Net gain for consumers
Sacramento isn’t the ideal perch for regulating the Internet. Then again, neither is Boise, Idaho, or Lincoln, Neb. Lawmakers in these state capitals and more are nevertheless working on their own rules for a network that knows no state or national boundaries. It’s an unfortunate necessity given the federal government’s abdication of its more appropriate role in regulating online access.
In December, the Trump administration’s Federal Communications Commission rescinded so-called net neutrality rules preventing cable companies, wireless carriers and other Internet service providers from favoring certain types of content over others. The companies will be allowed to start discriminating among different types of traffic starting Monday, when the repeal takes effect.
But efforts to fill the regulatory vacuum have already surfaced in more than half the states. One such measure, by state Sen. Scott Wiener, D-San Francisco, survived its first committee vote in Sacramento Tuesday despite strenuous industry opposition.
Wiener’s bill has the distinction of going even further than the rules passed by the FCC under President Barack Obama, which prohibited AT&T, Comcast and others from privileging or penalizing online traffic to suit corporate interests. SB822 aims not only to prevent them from selectively speeding or slowing certain content, but also to limit their ability to boost certain traffic by other means — for example, by exempting it from customers’ data usage limits, a practice known as zerorating. State Attorney General Xavier Becerra, who would be empowered to bring actions against companies that violate the rules, endorsed the legislation this week. The bill also has the support of Tom Wheeler, the former FCC chairman who spearheaded the repealed federal protections, and advocacy groups such as the American Civil Liberties Union and the Electronic Frontier Foundation.
The opposition has been led by trade groups such as the California Cable and Telecommunications Association, which asserted that “state-level policies regulating the Internet are preempted by federal regulations and are inappropriate for an inherently interstate service.”

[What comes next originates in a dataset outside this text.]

Simulation summary

CaVI4 (space group P2/m) by r2SCAN+D3(BJ) => average Ca-site bond length (6 nearest neighbors) 3.094 Å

That would be a persuasive argument if the relevant federal regulations had not been dismantled at the behest of the same corporate interests. The emerging patchwork of state regulations being lamented by the industry is a direct result of its successful lobbying to undo FCC rules that applied nationwide. With online abuse and manipulation coming under ever more scrutiny, the federal retreat looks even more unacceptable in retrospect.